I saw Transformers: The Last Knight with some friends yesterday. Here’s my review (SPOILER ALERT):
After seeing 3 sequels, I knew not to expect much from a Transformers film. This 4th one failed hard. The plots of these robots in disguise are really simple: Some group threatens the peace of earth (usually the Decepticons or some other baddie), the Autobots intervene, then save the day. The Last Knight manages to fumble even that most basic of structures by once again trying to ground the Transformers mythology into our own ancient history, specifically the Middle Ages and World War II, then connected those to a present-day doomsday event that somehow involves the most convenient of characters.
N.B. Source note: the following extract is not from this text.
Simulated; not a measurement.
{"series": "Core levels after adsorption of the compounds MBr3 on hydroxylated α-Al₂O₃(0001), with 15.3 bridging OH per nm²", "what_changes": "the central atom M", "about": "These values are gathered from the members' own records, and the series may have further members that aren't given here. A pair of members is compared in the methods that have both. The methods disagree on it if two put it in opposite orders, each by more than any stated margin, and it's otherwise too close to tell if one is within that margin. Signs are counted likewise. A percentage is null where the mean size is within the margin. Agreement between methods doesn't show that they're right.", "quantities": [{"quantity": "shift of the named atom's line from the free molecule's, in eV", "methods_and_checks": ["Plane-wave PAW DFT in VASP 6.6.1, as the difference of total energies with and without a core hole, corrected on a surface for the hole's periodic images. Each functional takes the same structure, which r²SCAN+rVV10 in our DFT code relaxed, mostly from a learned potential's proposal. Each element's binding energies are tied to one measured line, so the functionals' agreement on their size shows little, and it's their changes between members that test them. A member with unlike atoms of an element gives the sort that its note names. Outside metals each face has its own zero, its vacuum level, so a change of binding energy between faces includes that of their potentials, and spectra wouldn't show it as it stands. Members can differ in their site and coverage, and their own records have the known errors."], "members": [{"member": "BBr3", "note": "1s of B in BBr3, bonded to 3 Br, and to O of the surface; counted from free BBr3's B bonded to 3 Br; its sort is unchecked against measurements", "r²SCAN": -2.33, "HSE06": -2.44, "PBEsol": -2.32}, {"member": "AlBr3", "note": "2p3/2 of Al in AlBr3, bonded to 3 Br, and to 3 O of the surface; counted from free AlBr3's Al bonded to 3 Br; its sort is unchecked against measurements", "r²SCAN": -3.49, "HSE06": -3.56, "PBEsol": -3.55}], "agreement": {"margin": 0.1, "all methods": {"on_each_member's_sign": {"agree": 2, "disagree": 0}, "on_each_pair's_order": {"agree": 1, "disagree": 0}}, "HSE06 against r²SCAN": {"on_each_member's_sign": {"agree": 2, "disagree": 0}, "on_each_pair's_order": {"agree": 1, "disagree": 0}, "mean_difference": -0.09, "mean_absolute_difference_as_percent_of_the_mean_size": 3.1, "mean_absolute_difference_in_changes_between_members_as_percent_of_their_mean_size": 3.4}, "PBEsol against r²SCAN": {"on_each_member's_sign": {"agree": 2, "disagree": 0}, "on_each_pair's_order": {"agree": 1, "disagree": 0}, "mean_difference": -0.025, "mean_absolute_difference_as_percent_of_the_mean_size": 1.2, "mean_absolute_difference_in_changes_between_members_as_percent_of_their_mean_size": 6.0}}}, {"quantity": "Br 3d5/2 binding energy from the clean face's vacuum level, in eV", "methods_and_checks": ["Plane-wave PAW DFT in VASP 6.6.1, as the difference of total energies with and without a core hole, corrected on a surface for the hole's periodic images. Each functional takes the same structure, which r²SCAN+rVV10 in our DFT code relaxed, mostly from a learned potential's proposal. Each element's binding energies are tied to one measured line, so the functionals' agreement on their size shows little, and it's their changes between members that test them. A member with unlike atoms of an element gives the sort that its note names. Outside metals each face has its own zero, its vacuum level, so a change of binding energy between faces includes that of their potentials, and spectra wouldn't show it as it stands. Members can differ in their site and coverage, and their own records have the known errors."], "members": [{"member": "BBr3", "note": "3d5/2 of Br in BBr3, bonded to B; its sort is unchecked against measurements", "r²SCAN": 73.54, "HSE06": 73.51, "PBEsol": 73.6}, {"member": "AlBr3", "note": "3d5/2 of Br in AlBr3, bonded to Al; its sort is unchecked against measurements", "r²SCAN": 72.24, "HSE06": 72.19, "PBEsol": 72.33}], "agreement": {"margin": 0.1, "all methods": {"on_each_member's_sign": {"agree": 2, "disagree": 0}, "on_each_pair's_order": {"agree": 1, "disagree": 0}}, "HSE06 against r²SCAN": {"on_each_member's_sign": {"agree": 2, "disagree": 0}, "on_each_pair's_order": {"agree": 1, "disagree": 0}, "mean_difference": -0.04, "mean_absolute_difference_as_percent_of_the_mean_size": 0.1, "mean_absolute_difference_in_changes_between_members_as_percent_of_their_mean_size": 1.5}, "PBEsol against r²SCAN": {"on_each_member's_sign": {"agree": 2, "disagree": 0}, "on_each_pair's_order": {"agree": 1, "disagree": 0}, "mean_difference": 0.075, "mean_absolute_difference_as_percent_of_the_mean_size": 0.1, "mean_absolute_difference_in_changes_between_members_as_percent_of_their_mean_size": 2.3}}}, {"quantity": "shift from the substrate's own line, of a surface atom that the species has changed, in eV", "methods_and_checks": ["Plane-wave PAW DFT in VASP 6.6.1, as the difference of total energies with and without a core hole, corrected on a surface for the hole's periodic images. Each functional takes the same structure, which r²SCAN+rVV10 in our DFT code relaxed, mostly from a learned potential's proposal. Each element's binding energies are tied to one measured line, so the functionals' agreement on their size shows little, and it's their changes between members that test them. A member with unlike atoms of an element gives the sort that its note names. Outside metals each face has its own zero, its vacuum level, so a change of binding energy between faces includes that of their potentials, and spectra wouldn't show it as it stands. Members can differ in their site and coverage, and their own records have the known errors."], "members": [{"member": "BBr3", "note": "1s of surface O bonded to H and Al, and to B of the species; its sort is unchecked against measurements", "r²SCAN": 2.66, "HSE06": 2.67, "PBEsol": 2.51}, {"member": "AlBr3", "note": "1s of surface O bonded to H and 2 Al, and to Al of the species; its sort is unchecked against measurements", "r²SCAN": 1.99, "HSE06": 1.99, "PBEsol": 1.84}], "agreement": {"margin": 0.1, "all methods": {"on_each_member's_sign": {"agree": 2, "disagree": 0}, "on_each_pair's_order": {"agree": 1, "disagree": 0}}, "HSE06 against r²SCAN": {"on_each_member's_sign": {"agree": 2, "disagree": 0}, "on_each_pair's_order": {"agree": 1, "disagree": 0}, "mean_difference": 0.005, "mean_absolute_difference_as_percent_of_the_mean_size": 0.2, "mean_absolute_difference_in_changes_between_members_as_percent_of_their_mean_size": 1.5}, "PBEsol against r²SCAN": {"on_each_member's_sign": {"agree": 2, "disagree": 0}, "on_each_pair's_order": {"agree": 1, "disagree": 0}, "mean_difference": -0.15, "mean_absolute_difference_as_percent_of_the_mean_size": 6.5, "mean_absolute_difference_in_changes_between_members_as_percent_of_their_mean_size": 0.0}}}]}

There is just too much going on that its hard to catch up. The pacing is horribly slow to a point that some friends I was with fell asleep during some portions. Afterwards, our group had a discussion about what had happened, a testament to how confusing it really was.
Despite the billing of actors like Mark Wahlberg, Stanley Tucci, and Anthony Hopkins, the new generation of characters since 2014’s Age Of Exctinction, it is hard to care about them altogether. Since the film is mostly plot-driven, we only get a short glimpse of who they are, and then thrust back into the battle between the Autobots and Decepticons.
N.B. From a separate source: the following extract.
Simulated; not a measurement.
{"formula": "CsNO2", "space_group": "P3_121", "property": "point defect", "of": {"defect": "interstitial Cs"}, "method": {"name": "r²SCAN supercell at one k-point, searched from several starting structures in PBEsol, corrected for its size, and set against HSE06's band edges", "program": "VASP 6.6.1, with our DFT code for the band edges and the permittivity, and pydefect 0.10.1 for the correction"}, "notes": ["Charges from +1 to −1 were calculated, in a supercell of 48 atoms whose images lie 9.9 Å apart. There, at one mean-value k-point, away from Γ, VASP relaxed four defect structures with PBEsol, and then, with r²SCAN, the best at each charge that the defect held. A relaxation stops, often at its first step in the second functional, once it is predicted to gain under 4 meV more in the first or 8 meV in the second, and that gain is counted. One that runs out of steps may have up to 50 meV left. The size correction (after Kumagai and Oba) uses a static permittivity of 6.1 to 6.8 by axis.", "Only its likeliest places were calculated, so a lower one may have been missed.", "The remaining notes are on the crystal's structure and ground state.", "The gap in r²SCAN is typically 20 to 30% too narrow, by our tests."], "caution": "Some of these results are doubtful; see the notes after them.", "structure": {"cell": {"a": 5.934, "c": 7.889}, "sites": [["Cs", "3a", 0.303, 0, "1/3"], ["N", "3b", 0.3166, 0, "5/6"], ["O", "6c", 0.1087, 0.4847, 0.0524]], "relaxed_in": "r²SCAN", "starting_structure": "a calculated one from the Materials Project"}, "values": {"stable_charges": null, "transition_levels": null, "formation_energy_with_fermi_level_at_valence_band_top_eV": null, "formation_energy_with_fermi_level_in_mid_gap_eV": null}, "ground_state": {"method": "r²SCAN", "program": "our DFT code", "energy_above_hull_meV_per_atom": 0, "magnetic_order": "none"}, "notes_on_the_results": {"notes": ["The band edges are HSE06's, by our DFT code, 4.3 eV apart. Aligned by the mean electrostatic potential, HSE06's valence-band top lies 0.87 eV below r²SCAN's, and its conduction-band bottom 0.64 eV above r²SCAN's, whose gap is 2.79 eV with the supercell's settings. Unless it is said below, a deep level stays put while those edges move, so its depth changes by that edge's shift.", "The defect's levels aren't settled, since at a charge of +1 and −1 the whole cell rearranged. Started from the same rearrangement, the perfect supercell gains nothing that matters in PBEsol, so the rearrangement is the defect's own, and reaches too far for this cell.", "These further numbers aren't settled. A state at a charge of +1 isn't counted, since the whole cell rearranged. r²SCAN has only that state, and so no level. The formation energy in mid-gap is then 0.71 eV, under the conditions of growth that favour the defect most."], "on_the_method": {"known_error": "This sort of defect wasn't checked systematically, but donors' levels deeper than 0.1 eV were 0.4 eV from measured ones on average, and anion vacancies' 0.6 eV; formation energies were 0.5 eV off for Schottky and Frenkel pairs, nearly all in halides, and a like calculation of neutral oxygen vacancies was 0.8 eV off."}}, "run_times": {"this_property": ["Our DFT code, r²SCAN single point (12 atoms, 36 k-points): 9 s on 4 vCPUs (Intel Xeon).", "Our DFT code, HSE06 single point with band energies (12 atoms, 36 k-points, bands at 3 k-points): 27 s on 16 vCPUs (AMD EPYC).", "Our DFT code, r²SCAN single point with band energies (12 atoms, 100 k-points, bands at 4 k-points): 20 s on 4 vCPUs (Intel Xeon).", "Our DFT code, r²SCAN DFPT Γ-point phonons, permittivity and Born charges with their ground state (12 atoms, 100 k-points, further k-points of its own for the field's response): 17 s on 16 vCPUs (AMD EPYC).", "pydefect, finite-size charge corrections, 7 runs: 2 to 3 s each on 4 vCPUs, summing to 16 s.", "Its runs, timed or not, include those on the perfect crystal, and any on an element, but not those behind its hull of competing phases."]}}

To be honest, a movie like The Last Knight is something that doesn’t really shine today in an actor’s resume anymore. It’s quite clear that the actors took this for the paycheck, like Mark Wahlberg for his kids’ college fund. I don’t know why actors of such high caliber – Sir Anthony Hopkins and Stanley Tucci – subjected themselves to this horrid experience, but they clearly don’t care with the way they worked here.
This is the largest cast of human and robot characters ever in a Transformers’ live-action film with 12 humans, 13 Autobots, 3 Dinobots, 7 Decepticons, 12 Knights of Iacon (that turn into a 3-headed dragon), and 1 main antagonist: Quintessa. Just like the story, there are so many characters to wrap your head around you just give up.
The voice acting of each robot character was really spot on, though.
A Michael Bay movie wouldn’t be without a Michael Bay movie without an overabundance of explosions, explosions, and more explosions. Sometimes they’re called for, sometimes they’re totally unnecessary.
Another factor that contributed to this confusing mess is the overuse of slow-mo sequences, too many dramatic close-ups, and changing aspect ratios. Bay’s visual story-telling is at its worst here. My eyes were tearing up because of the visual noise inside the theater. Outside, my friends and I noted that we were experiencing headaches despite being seated at the second to the last row.
The effort to balance being plot-driven and character-focused failed miserably, as most of the action sequences carried the entire film to its very predictable, unoriginal end.
The script writing was absolutely abysmal. The dialogue for the Middle Ages section included some very modern words and sentence structures. The rest was either cheesy, uninspired, or both.
I’ll note positively here that the graphics were visually stunning and the stunt driving in the chase scenes were phenomenal. That’s all I can say about their production value, really.
Transformers: The Last Knight is an example that more does not always mean better. Sometimes it means worse. After seeing 5 of the same films, this is a movie that is hard to care about. Fans of the franchise are also realizing this, with The Last Knight raking in the lowest opening box-office rates in the series.
The biggest reason why Hasbro Entertainment commissions Bay to constantly make sequels is purely to sell Transformer merchandise. They better think of something fresh before people tune out altogether. The first movie was the best. This one was a stinker.
Had I not been treated by a friend, I wouldn’t have watched it with my own money. Do yourself and your friends a favor: Don’t watch this in theaters or cable TV. Spread the word. There’s much better things to do in life than waste it on Michael Bay’s latest film. I’m greatly relieved that this is his last project with Hasbro Entertainment.